The entrance to our temporary home: Diddly Squat
Here the roof is at knee-level to me
A warm area for the kitties to enjoy their afternoon outing
Here you can see how easy it is for the cats to hop onto the roof from the garden
There is passage around the shack; the works for the solar system and batteries are kept here. It's also where Chappie was stuck the first day we moved there. The window under the roof eves looks into the kitchen.
Shadow and Ambrose jump from the grassy bank into the kitchen through this window. Ginger and Chappie are unable to perform this acrobatic feat and enter through the door !
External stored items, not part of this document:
Relaxed structures from a DFT study of Hf(NMe2)4 adsorbed on bare TiN(111), ending in Ti

They can include metastable forms and reference structures, such as a clean host or a free molecule. Learned potentials proposed many of the starting structures, and made any amorphous part.

A slab (C8H24HfN61O19Ti76, net moment 12.6 μB), relaxed in r2SCAN+rVV10 with the first 76 atoms held:
189
Lattice="13.0203 0 0 -6.5102 11.2759 0 0 0 32" pbc="T T F"
O 1.713 0.198 5
O 6.853 0.791 5
O 11.992 1.385 5
O 4.112 1.978 5
O 9.251 2.572 5
O 1.371 3.165 5
O 6.51 3.759 5
O -1.371 4.352 5
O 3.769 4.946 5
O 8.909 5.539 5
O 1.028 6.133 5
O 6.168 6.726 5
O -1.713 7.319 5
O 3.426 7.913 5
O -4.454 8.506 5
O 0.685 9.1 5
O 5.825 9.693 5
O -2.056 10.287 5
O 3.084 10.88 5
Ti 3.426 0.396 5.95
Ti 8.566 0.989 5.95
Ti 0.685 1.583 5.95
Ti 5.825 2.176 5.95
Ti 10.964 2.769 5.95
Ti 3.084 3.363 5.95
Ti 8.223 3.957 5.95
Ti 0.343 4.55 5.95
Ti 5.482 5.143 5.95
Ti -2.398 5.737 5.95
Ti 2.741 6.33 5.95
Ti 7.881 6.924 5.95
Ti 0 7.517 5.95
Ti 5.14 8.111 5.95
Ti -2.741 8.704 5.95
Ti 2.398 9.298 5.95
Ti -5.482 9.891 5.95
Ti -0.343 10.485 5.95
Ti 4.797 11.078 5.95
N 0 0 7.17
N 5.14 0.594 7.17
N 10.279 1.187 7.17
N 2.398 1.78 7.17
N 7.538 2.374 7.17
N -0.343 2.967 7.17
N 4.797 3.561 7.17
N 9.937 4.154 7.17
N 2.056 4.748 7.17
N 7.195 5.341 7.17
N -0.685 5.935 7.17
N 4.454 6.528 7.17
N -3.426 7.122 7.17
N 1.713 7.715 7.17
N 6.853 8.309 7.17
N -1.028 8.902 7.17
N 4.112 9.495 7.17
N -3.769 10.089 7.17
N 1.371 10.682 7.17
Ti 1.713 0.198 8.389
Ti 6.853 0.791 8.389
Ti 11.992 1.385 8.389
Ti 4.112 1.978 8.389
Ti 9.251 2.572 8.389
Ti 1.371 3.165 8.389
Ti 6.51 3.759 8.389
Ti -1.371 4.352 8.389
Ti 3.769 4.946 8.389
Ti 8.909 5.539 8.389
Ti 1.028 6.133 8.389
Ti 6.168 6.726 8.389
Ti -1.713 7.319 8.389
Ti 3.426 7.913 8.389
Ti -4.454 8.506 8.389
Ti 0.685 9.1 8.389
Ti 5.825 9.693 8.389
Ti -2.056 10.287 8.389
Ti 3.084 10.88 8.389
N 3.427 0.397 9.622
N 8.569 0.986 9.63
N 0.682 1.581 9.626
N 5.824 2.178 9.623
N 10.963 2.768 9.627
N 3.083 3.363 9.623
N 8.223 3.958 9.624
N 0.342 4.55 9.624
N 5.481 5.148 9.627
N -2.398 5.738 9.624
N 2.743 6.336 9.63
N 7.88 6.926 9.626
N 0.002 7.518 9.627
N 5.137 8.115 9.63
N -2.741 8.705 9.623
N 2.402 9.299 9.63
N -5.488 9.892 9.63
N -0.34 10.484 9.626
N 4.795 11.075 9.63
Ti 13.01 0.01 10.873
Ti 5.141 0.598 10.859
Ti 10.29 1.188 10.872
Ti 2.397 1.78 10.861
Ti 7.538 2.376 10.857
Ti -0.346 2.966 10.867
Ti 4.793 3.565 10.863
Ti 9.936 4.156 10.864
Ti 2.056 4.751 10.857
Ti 7.194 5.345 10.866
Ti -0.685 5.937 10.865
Ti 4.465 6.533 10.871
Ti -3.427 7.124 10.863
Ti 1.706 7.728 10.872
Ti 6.847 8.301 10.871
Ti -1.026 8.903 10.867
Ti 4.11 9.495 10.899
Ti -3.771 10.092 10.857
Ti 1.367 10.675 10.871
N 1.711 0.2 12.072
N 6.851 0.794 12.07
N 11.99 1.387 12.111
N 4.111 1.98 12.078
N 9.25 2.573 12.071
N 1.369 3.166 12.073
N 6.508 3.76 12.073
N -1.371 4.354 12.078
N 3.769 4.948 12.073
N 8.911 5.538 12.076
N 1.027 6.133 12.073
N 6.168 6.728 12.108
N -1.715 7.32 12.079
N 3.427 7.917 12.082
N -4.453 8.508 12.07
N 0.684 9.101 12.108
N 5.821 9.693 12.086
N -2.058 10.288 12.07
N 3.083 10.878 12.085
Ti 3.43 0.391 13.2
Ti 8.555 0.999 13.177
Ti 0.703 1.592 13.203
Ti 5.828 2.18 13.201
Ti 10.956 2.793 13.207
Ti 3.079 3.364 13.2
Ti 8.219 3.954 13.2
Ti 0.348 4.546 13.2
Ti 5.484 5.124 13.207
Ti -2.398 5.737 13.207
Ti 2.738 6.323 13.174
Ti 7.909 6.918 13.2
Ti -0.015 7.5 13.211
Ti -2.741 8.709 13.201
Ti -5.468 9.892 13.176
Ti -0.364 10.499 13.197
Ti 5.135 8.12 13.291
Ti 2.409 9.302 13.288
Ti 4.789 11.062 13.288
N 11.481 0.198 15.494
H 5.576 5.619 15.519
N 5.378 7.745 15.523
H 0.271 7.911 15.511
N 1.958 9.22 15.519
H 0.237 1.376 15.558
H 11.121 2.301 15.556
H 1.855 7.091 15.649
H 9.657 1.289 15.662
H 3.896 6.214 15.66
H -6.005 10.893 15.657
H 7.413 7.145 15.768
Hf 4.1 9.482 15.78
H 0.128 10.295 15.756
H 8.096 0.013 15.861
C 4.929 6.42 15.95
C 1.299 7.986 15.941
H 7.143 8.889 15.861
C -0.171 0.419 15.96
C 10.706 1.348 15.961
C 6.708 7.924 16.121
C 1.177 10.311 16.115
H 5.02 6.283 17.038
H 1.135 7.953 17.029
H -0.108 0.522 17.052
H 10.743 1.466 17.053
H 6.665 7.841 17.217
H 1.138 10.221 17.211
H 3.331 7.717 17.668
N 4.174 9.655 17.847
C 3.645 8.437 18.436
H 11.483 0.211 18.491
C 4.57 10.561 18.897
H 4.389 7.922 19.063
H 2.762 8.63 19.065
H 5.342 10.119 19.545
H 3.721 10.825 19.547

A slab (C8H24HfN61O19Ti76, net moment 12.5 μB), relaxed in r2SCAN+rVV10 with the first 76 atoms held:
189
Lattice="13.0203 0 0 -6.5102 11.2759 0 0 0 32" pbc="T T F"
O 1.713 0.198 5
O 6.853 0.791 5
O 11.992 1.385 5
O 4.112 1.978 5
O 9.251 2.572 5
O 1.371 3.165 5
O 6.51 3.759 5
O -1.371 4.352 5
O 3.769 4.946 5
O 8.909 5.539 5
O 1.028 6.133 5
O 6.168 6.726 5
O -1.713 7.319 5
O 3.426 7.913 5
O -4.454 8.506 5
O 0.685 9.1 5
O 5.825 9.693 5
O -2.056 10.287 5
O 3.084 10.88 5
Ti 3.426 0.396 5.95
Ti 8.566 0.989 5.95
Ti 0.685 1.583 5.95
Ti 5.825 2.176 5.95
Ti 10.964 2.769 5.95
Ti 3.084 3.363 5.95
Ti 8.223 3.957 5.95
Ti 0.343 4.55 5.95
Ti 5.482 5.143 5.95
Ti -2.398 5.737 5.95
Ti 2.741 6.33 5.95
Ti 7.881 6.924 5.95
Ti 0 7.517 5.95
Ti 5.14 8.111 5.95
Ti -2.741 8.704 5.95
Ti 2.398 9.298 5.95
Ti -5.482 9.891 5.95
Ti -0.343 10.485 5.95
Ti 4.797 11.078 5.95
N 0 0 7.17
N 5.14 0.594 7.17
N 10.279 1.187 7.17
N 2.398 1.78 7.17
N 7.538 2.374 7.17
N -0.343 2.967 7.17
N 4.797 3.561 7.17
N 9.937 4.154 7.17
N 2.056 4.748 7.17
N 7.195 5.341 7.17
N -0.685 5.935 7.17
N 4.454 6.528 7.17
N -3.426 7.122 7.17
N 1.713 7.715 7.17
N 6.853 8.309 7.17
N -1.028 8.902 7.17
N 4.112 9.495 7.17
N -3.769 10.089 7.17
N 1.371 10.682 7.17
Ti 1.713 0.198 8.389
Ti 6.853 0.791 8.389
Ti 11.992 1.385 8.389
Ti 4.112 1.978 8.389
Ti 9.251 2.572 8.389
Ti 1.371 3.165 8.389
Ti 6.51 3.759 8.389
Ti -1.371 4.352 8.389
Ti 3.769 4.946 8.389
Ti 8.909 5.539 8.389
Ti 1.028 6.133 8.389
Ti 6.168 6.726 8.389
Ti -1.713 7.319 8.389
Ti 3.426 7.913 8.389
Ti -4.454 8.506 8.389
Ti 0.685 9.1 8.389
Ti 5.825 9.693 8.389
Ti -2.056 10.287 8.389
Ti 3.084 10.88 8.389
N 3.424 0.392 9.625
N 8.566 0.989 9.624
N 0.683 1.579 9.625
N 5.824 2.175 9.622
N 10.962 2.771 9.621
N 3.083 3.366 9.622
N 8.22 3.96 9.627
N 0.343 4.552 9.622
N 5.487 5.146 9.626
N -2.402 5.742 9.625
N 2.741 6.332 9.622
N 7.881 6.928 9.635
N -0.004 7.522 9.627
N 5.145 8.112 9.625
N -2.744 8.704 9.634
N 2.4 9.3 9.623
N -5.48 9.89 9.634
N -0.344 10.482 9.627
N 4.8 11.079 9.627
Ti 5.14 0.59 10.86
Ti 10.278 1.19 10.861
Ti 2.395 1.784 10.854
Ti 7.536 2.373 10.858
Ti -0.346 2.972 10.857
Ti 4.796 3.561 10.859
Ti 9.932 4.154 10.857
Ti 2.055 4.751 10.859
Ti 7.199 5.357 10.881
Ti -0.687 5.941 10.859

Chappie on top of the roof
Resting in the warm sunshine
The shack's interior is typical of one in a squatter's settlement. This is the kitchen
The tiny bedroom
The shower, wash hand basin and loo is "open plan"
Diddly Squat is ideal for us as a stopgap while we wait for the cottage building to be completed. We are deeply grateful to Estelle and Steve for providing this for us when we needed it.
When we vacate it, Estelle will be able to rent the shack out as holiday accommodation again. It's very popular with people from the city and with foreigners.
However, the reality of squatter shacks in South Africa (and globally) is harsh. A decade of democracy in South Africa and hundreds of thousands of people have lost their jobs and homes and now live in squatters' settlements.
A typical squatter's shack on the outskirts of a large South Africa city
The interior of a real squatter shack
This situation is the same for all races in South Africa that have fallen on hard times.